Chapter 2 deals with algorithm analysis. This chapter explains asymptotic analysis and its major weaknesses. Many examples are provided, including an in-depth explanation of logarithmic running time. Simple recursive programs are analyzed by intuitively converting them into iterative programs. More complicated divide-and-conquer programs are introduced, but some of the analysis (solving recurrence relations) is implicitly delayed until Chapter 7, where it is performed in detail.

Chapter 3 covers lists, stacks, and queues. The emphasis here is on coding these data structures using ADTS, fast implementation of these data structures, and an exposition of some of their uses. There are almost no programs (just routines), but the exercises contain plenty of ideas for programming assignments.

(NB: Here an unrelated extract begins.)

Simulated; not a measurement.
{"formula": "ZrTi2NiIr2Al3", "space_group": "Amm2", "property": "optical response and colour of a metal", "method": {"name": "r²SCAN", "program": "dft", "known_error": "In our tests on 21 metals, its reflectance near 633 nm missed the measured one by 4 percentage points in the median, but by 19 to 28 in copper, TiN and AuAl₂, and in an earlier test by 38 in VN."}, "notes": ["The spectrum is that of independent particles, without local fields or spin–orbit coupling. The free electrons' damping isn't calculated, but taken as 0.1 eV. The transitions between bands are smeared by 0.1 eV, and their lifetimes, which would smooth peaks and dips, are left out.", "A reflectance is a flat surface's at normal incidence, and the colour is that of its mirror reflection in daylight. They and ε are means over polarisations. The film is free-standing and has that mean ε, and the sunlight is AM1.5G. The sphere is far smaller than the wavelength, and a value for a range is a mean over photon energy. The dip is the lowest clear local minimum from 390 to 750 nm, and its place is only rough.", "The lowest plasmon is taken as the first energy at which ε₁ rises through zero with an ε₂ under 2, or under 5 if that zero is sharp. The strongest peak of energy loss can lie far higher. Over 8 eV ε₁ often grazes zero, so the plasmon can be many eV wide, and another zero could have counted. Its energy hasn't been tested against measurement."], "values": {"unscreened_plasma_energy_of_free_electrons_eV": 1.55, "least_unscreened_plasma_energy_over_polarisations_eV": 0.79, "polarisation_of_plasmon_and_onset": "along a", "lowest_plasmon_eV": 16.52, "interband_onset_eV": null, "reflectance_percent": {"450 nm": 52, "550 nm": 53, "633 nm": 56, "650 nm": 57}, "permittivity_at_633_nm": {"ε1": 2.4, "ε2": 26}, "dip_in_reflectance": {"wavelength_nm": 480, "reflectance_percent": 50}, "interband_ε2": {"0.5 eV": 14, "0.75 eV": 23, "1 eV": 44, "1.25 eV": 48, "1.5 eV": 40, "2 eV": 25, "3 eV": 21, "5 eV": 10}, "colour_CIELAB": {"L*": 78, "a*": 3, "b*": 1, "C*": 3}, "sunlight_absorbed_by_an_opaque_piece_percent": 43, "daylight_through_a_10_nm_film_percent": 20, "width_of_hyperbolic_range_eV": 0.0, "absorption_of_a_small_sphere_in_water_um2_per_um3": {"400 to 700 nm": 11, "700 to 1350 nm": 3.0}, "mean_interband_ε2_from_800_to_2500_nm": 36}, "structure": {"cell": {"a": 3.108, "b": 12.526, "c": 7.128}, "sites": [["Zr", "2a", 0, 0, 0], ["Ti", "4d", 0, 0.1962, 0.4072], ["Ni", "2a", 0, 0, 0.6081], ["Ir", "4e", 0.5, 0.1713, 0.1084], ["Al", "2b", 0.5, 0, 0.3526], ["Al", "4e", 0.5, 0.1331, 0.7301]], "relaxed_in": "r²SCAN", "starting_structure": "a calculated one from the Open Quantum Materials Database"}, "ground_state": {"method": "r²SCAN", "program": "dft", "energy_above_hull_meV_per_atom": 52, "magnetic_order": "none"}, "notes_on_the_results": {"notes": ["The free electrons' plasma energy is 1.55 eV (2.3 along a, 0.8 along b and 1.1 along c). The plasmon is given for light polarised along a, where the crystal conducts best. That polarisation's ε₁ first rises through zero at 0.30 eV, but with an ε₂ of 33 that is too damped to count as a plasmon. The lowest zero that is sharp, or has little loss, is the plasmon at 16.52 eV.", "Up to 8 eV, the mean ε₂ of the transitions between bands has a local peak of 56 at 1.2 eV. For light polarised along a, the ε₂ of the transitions between bands is already over 1 at 0.3 eV, the lowest energy that is looked at, so no onset is given. A clear window, in which it stays under 1 just above the plasmon, is looked for only where the plasmon lies under 5 eV.", "The absorption of a small sphere of it in water has no strong, clear peak between 0.5 and 5 eV, but rises to 52 μm² per μm³ by 5 eV. The sphere's plasmon needs ε₁ near −3.5 and a small ε₂.", "From 2.66 eV to 3.49 eV, ε₁ is negative for one polarisation and positive for another, and that is the widest of several such stretches. But to count as hyperbolic it has to be larger in size than ε₂ in both, and no such range is 0.05 eV wide. Within that stretch it comes nearest at 3.20 eV, where ε is −3.6 + 21i along a, 3.1 + 13i along b and 1.4 + 17i along c."]}, "run_times": {"this_property": ["r²SCAN single point with independent-particle optics (9 atoms, 440 k-points, 220-point k-mesh for the optics, 122 bands, k·p interpolation between the k-points): 2.1 min on 4 vCPUs (AMD EPYC)."]}}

Chapter 4 covers trees, with an emphasis on search trees, including external search trees (B-trees). The UNIX file system and expression trees are used as examples. AVL trees and splay trees are introduced but not analyzed. Seventy-five percent of the code is written, leaving similar cases to be completed by the student. Additional coverage of trees, such as file compression and game trees, is deferred until Chapter 10. Data structures for an external medium are considered as the final topic in several chapters.

Chapter 5 is a relatively short chapter concerning hash tables. Some analysis is performed and extendible hashing is covered at the end of the chapter.

Chapter 6 is about priority queues. Binary heaps are covered, and there is additional material on some of the theoretically interesting implementations of priority queues.

Chapter 7 covers sorting. It is very specific with respect to coding details and analysis. All the important general-purpose sorting algorithms are covered and compared. Three algorithms are analyzed in detail: insertion sort, Shellsort, and quicksort. External sorting is covered at the end of the chapter.

Chapter 8 discusses the disjoint set algorithm with proof of the running time. This is a short and specific chapter that can be skipped if Kruskal's algorithm is not discussed.

Chapter 9 covers graph algorithms. Algorithms on graphs are interesting not only because they frequently occur in practice but also because their running time is so heavily dependent on the proper use of data structures. Virtually all of the standard algorithms are presented along with appropriate data structures, pseudocode, and analysis of running time. To place these problems in a proper context, a short discussion on complexity theory (including *NP*-completeness and undecidability) is provided.

Chapter 10 covers algorithm design by examining common problem-solving techniques. This chapter is heavily fortified with examples. Pseudocode is used in these later chapters so that the student's appreciation of an example algorithm is not obscured by implementation details.

Chapter 11 deals with amortized analysis. Three data structures from Chapters 4 and 6 and the Fibonacci heap, introduced in this chapter, are analyzed.

Chapters 1-9 provide enough material for most one-semester data structures courses. If time permits, then Chapter 10 can be covered. A graduate course on algorithm analysis could cover Chapters 7-11. The advanced data structures analyzed in Chapter 11 can easily be referred to in the earlier chapters. The discussion of *NP*-completeness in Chapter 9 is far too brief to be used in such a course. Garey and Johnson's book on *NP*-completeness can be used to augment this text.